Transit agency cuts $17.7 million in internal spending, eliminates 68 positions as part of long-term financial recovery plan

TriMet has begun implementing a series of internal cost-cutting measures aimed at stabilizing its long-term finances, including significant staffing reductions and departmental reorganizations. The agency announced the elimination of 68 administrative positions, 26 of which resulted in nonunion employee layoffs. More than half of the eliminated positions were vacant at the time of the decision. No union staff were laid off, though some were reassigned under existing labor agreements.

The reductions are part of a larger effort to close an estimated $300 million shortfall projected over the next several years. According to TriMet, the changes follow months of workforce assessments, operational reviews, and attempts to limit involuntary separations through attrition.

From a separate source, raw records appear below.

Comparing methods with experiment: electronic dielectric constant

fcc Kr (Fm-3m)
- calculated, r2SCAN+rVV10 shifted to the HSE06 gap: 2.08
- measured: 1.88 (solid, low-frequency optical dielectric constant of bulk solid)

zinc-blende BP (F-43m)
- calculated, DFT-HSE06: 8.35
- calculated, DFT-PBE: 9.159
- calculated, DFT (LDA): 9.178
- calculated, PBE+D4: 9.191
- calculated, DFT-PBEsol: 9.306
- calculated, DFT-r2SCAN: 8.74
- calculated, HSE06+D3: 8.34
- calculated, PBE0: 8.26
- measured: 7.8 (300 K)

2H-PbI2 (P-3m1)
- calculated, DFT-r2SCAN: 5.66
- calculated, r2SCAN+rVV10 shifted to the HSE06 gap: 6.08
- calculated, r2SCAN shifted to the HSE06 gap+SOC: 6.66
- calculated, PBE+D3(BJ): 6.27
- measured: 5.9 (2H, along c)
- measured: 7.2 (single crystal, in the basal plane, 300 K, spectroscopic ellipsometry)
- measured: 6.1 (in the basal plane, infrared reflectivity)

cubic perovskite KMgF3 (Pm-3m)
- calculated, DFT-PBE: 2.05
- calculated, PBEsol+D3(BJ): 2.126
- calculated, DFT (LDA): 2.135
- measured: 2.04 (cubic perovskite)

2H-SiC
- calculated, DFT-PBEsol: 7.144
- calculated, DFT-HSE06: 6.44
- calculated, PBE+D3: 7.056
- calculated, DFT-PBE: 7.075
- calculated, PBEsol+D3(BJ): 7.128
- calculated, r2SCAN shifted to the HSE06 gap: 6.23
- calculated, DFT-r2SCAN: 6.59
- calculated, DFT (LDA): 7.054
- measured: 6.84 (2H, along c)

HfSe2 (P-3m1)
- calculated, DFT-r2SCAN: 10.64
- measured: 8.05 (CdI2 type, in the basal plane, 298 K, infrared reflectance)
- measured: 7.25 (in the basal plane, FTIR micro-reflectance)

M'-DyTaO4
- calculated, r2SCAN shifted to the HSE06 gap: 4.16
- calculated, r2SCAN0: 3.95
- measured: 4.66 (M'-type fergusonite, P2/a, ceramic, 300 K, infrared reflectivity fit)

KNbO3 (Pm-3m)
- calculated, HSE06, on the structure from B3LYP: 5.24
- calculated, B3LYP: 5.3
- calculated, r2SCAN shifted to the HSE06 gap: 5.11
- calculated, DFT-PBE: 6.498
- calculated, DFT-PBEsol: 6.493
- measured: 4.69

BiB3O6 (C2)
- calculated, DFT-r2SCAN: 3.45
- measured: 2.9 (monoclinic, single crystal, along b, 300 K, polarized IR reflectivity)
- measured: 3.3 (monoclinic, single crystal, along c, 300 K, polarized IR reflectivity)

orpiment (As2S3)
- calculated, r2SCAN+rVV10 and r2SCAN: 6.88
- calculated, DFT-r2SCAN: 6.88
- calculated, r2SCAN+rVV10 shifted to the HSE06 gap: 7.21
- calculated, r2SCAN and r2SCAN+rVV10: 6.9
- measured: 7.5

rock-salt MgO
- calculated, r2SCANh: 2.92
- calculated, DFT-PBE: 3.212
- calculated, PBE+D3: 3.2
- calculated, DFT (LDA): 3.18
- calculated, DFT-PBEsol: 3.244
- calculated, DFT-r2SCAN: 3
- calculated, DFT-HSE06: 2.97
- calculated, PBE0: 2.95
- measured: 2.95 (NaCl type, infrared reflectivity oscillator fit)
- measured: 3 (NaCl type)

chalcopyrite CdGeP2 (I-42d)
- calculated, PBE0: 9.58
- calculated, DFT-r2SCAN: 10.8
- calculated, DFT-PBEsol: 12.9
- calculated, r2SCAN with independent particles and r2SCAN's gap, on the r2SCAN structure: 11.1
- calculated, DFT-HSE06: 9.85
- calculated, DFT (LDA): 13
- calculated, r2SCAN with independent particles and HSE06's gap: 10.05
- calculated, r2SCANh: 9.96
- measured: 9.85 (chalcopyrite)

BaBr2·H2O (Pnma): theory against experiment

Density: calculated: r2SCAN meta-GGA 4.1 g/cm³ | measured: 4.18 g/cm³
Formation energy: calculated: r2SCAN meta-GGA -1.819 eV/atom | measured: -255.3 kcal/mol for BaBr2(H2O), or -1.845 eV/atom (formation enthalpy, 298 K); -1067 kJ/mol for BaBr2(H2O), or -1.843 eV/atom (formation enthalpy, 298.15 K); -254.9 kcal/mol for BaBr2(H2O), or -1.842 eV/atom (formation enthalpy, 298 K)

Benchmark for CaB2H8 (P42/m)

Lattice constant c
- calculated, DFT (r2SCAN): 4.374 Å
- calculated, hybrid DFT (HSE06): 4.359 Å
- calculated, DFT (PBEsol): 4.311 Å
- experiment: 4.366 Å (β)
- experiment: 4.32 Å (powder, synchrotron X-ray diffraction)

Lattice constant a
- calculated, DFT (r2SCAN): 6.655 Å
- calculated, DFT (PBEsol): 6.561 Å
- calculated, hybrid DFT (HSE06): 6.814 Å
- experiment: 6.947 Å (β)
- experiment: 6.88 Å (powder, synchrotron X-ray diffraction)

Ba2Mn3Sb2O2 (I4/mmm): theory against experiment

### Lattice constant a
| source | value | notes |
|---|---|---|
| DFT-PBEsol | 4.051 Å | calculated |
| expt. | 4.367 Å | - |

### Lattice constant c
| source | value | notes |
|---|---|---|
| DFT-PBEsol | 21.25 Å | calculated |
| expt. | 20.78 Å | tetragonal layered 2322-type, single crystal, 6 K, single-crystal neutron diffraction |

Benchmark for KPrGeSe4 (P21)

### Volume
| source | value | notes |
|---|---|---|
| r2SCAN+rVV10 | 29.17 Å³/atom | calculated |
| GGA-PBE | 31.21 Å³/atom | calculated |
| r2SCAN meta-GGA | 30.21 Å³/atom | calculated |
| lab | 29.20 Å³/atom | 298 K, diffraction |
CaLu2O4 (Pnma): calculated and measured properties

### Volume
| source | value | notes |
|---|---|---|
| r²SCAN0 | 13.08 Å³/atom | calculated |
| DFT (r2SCAN) | 13.13 Å³/atom | calculated |
| hybrid DFT (HSE06) | 13.28 Å³/atom | calculated |
| r²SCAN+rVV10 | 12.96 Å³/atom | calculated |
| DFT-PBEsol | 12.92 Å³/atom | calculated |
| experiment | 13.29 Å³/atom | diffraction |

### Density
| source | value | notes |
|---|---|---|
| hybrid DFT (HSE06) | 8.11 g/cm³ | calculated |
| r²SCAN0 | 8.24 g/cm³ | calculated |
| r²SCAN+rVV10 | 8.31 g/cm³ | calculated |
| DFT-PBEsol | 8.34 g/cm³ | calculated |
| DFT (r2SCAN) | 8.2 g/cm³ | calculated |
| experiment | 8.09 g/cm³ | CaFe2O4 type, single crystal, X-ray diffraction |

How well do first-principles methods describe Y2P4O13 (C2221)?

Volume: calculated: r2SCAN 13.81 Å³/atom; r²SCAN+rVV10 13.62 Å³/atom | measured: 13.56 Å³/atom (diffraction)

Sc6CoTe2 (P-62m): calculated and measured properties

### Lattice constant c
| source | value | notes |
|---|---|---|
| r2SCAN meta-GGA | 3.768 Å | calculated |
| GGA-PBEsol | 3.697 Å | calculated |
| expt. | 3.78 Å | polycrystal, 295 K, powder X-ray diffraction |

### Lattice constant a
| source | value | notes |
|---|---|---|
| GGA-PBEsol | 7.652 Å | calculated |
| r2SCAN meta-GGA | 7.715 Å | calculated |
| expt. | 7.718 Å | polycrystal, 295 K, powder X-ray diffraction |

How well do first-principles methods describe AgF2 (Pbca)?

Volume. Experiment gives 13.80 Å³/atom (diffraction) and 13.59 Å³/atom (diffraction). Calculations give 14.65 Å³/atom with HSE06 hybrid DFT and 15.37 Å³/atom with DFT (PBE).

Formation energy. Experiment gives -360 kJ/mol, or -1.244 eV/atom (formation enthalpy, 298 K). Calculations give -1.139 eV/atom with DFT (PBE) and -1.172 eV/atom with HSE06 hybrid DFT.

Density. Experiment gives 5.942 g/cm³ (293 K). Calculations give 5.51 g/cm³ with HSE06 hybrid DFT and 5.25 g/cm³ with DFT (PBE).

“These administrative cuts are part of a broader recovery plan to stabilize TriMet’s finances and ensure long-term sustainability so we can continue providing the public transit service our region needs for decades to come,” said TriMet General Manager Sam Desue Jr.

TriMet is offering severance packages and reemployment assistance to employees affected by the layoffs. The agency emphasized that the decisions were based on operational needs and not a reflection of employee performance or contributions.

To date, TriMet's internal spending reductions total $17.7 million. These include staffing cuts, reorganization of certain work groups, a hiring freeze, discretionary spending reductions, and other efficiency measures. But Desue noted that internal cuts alone will not be enough to close the agency’s long-term gap. TriMet is exploring new revenue sources, including a potential fare increase, and aims to fully balance its budget by July 1, 2028.

“Layoffs are always a last resort,” Desue said. “We’ve worked hard to limit them as much as possible, but the financial realities we face made some unavoidable.”

Service reductions are also part of the recovery plan. Beginning November 30, 2025, and continuing into March 2026, TriMet will scale back service on select bus lines during low-ridership hours. More substantial cuts in 2026 and 2027 are expected to bring service levels closer in line with available funding. As service is reduced, TriMet anticipates that staffing needs will decrease accordingly, with future reductions prioritized through attrition.

“With rising costs and challenges around sustainable funding, our expenses have outpaced our revenue, despite our efforts to increase ridership and make riding easier and safer,” Desue said. “We remain committed to protecting the core transit services our community depends on.”

TriMet recently completed an initial round of community engagement to gather feedback on service priorities. Updated proposals for broader service reductions are expected in January 2026, followed by another public comment period. More information is available at trimet.org/servicecuts.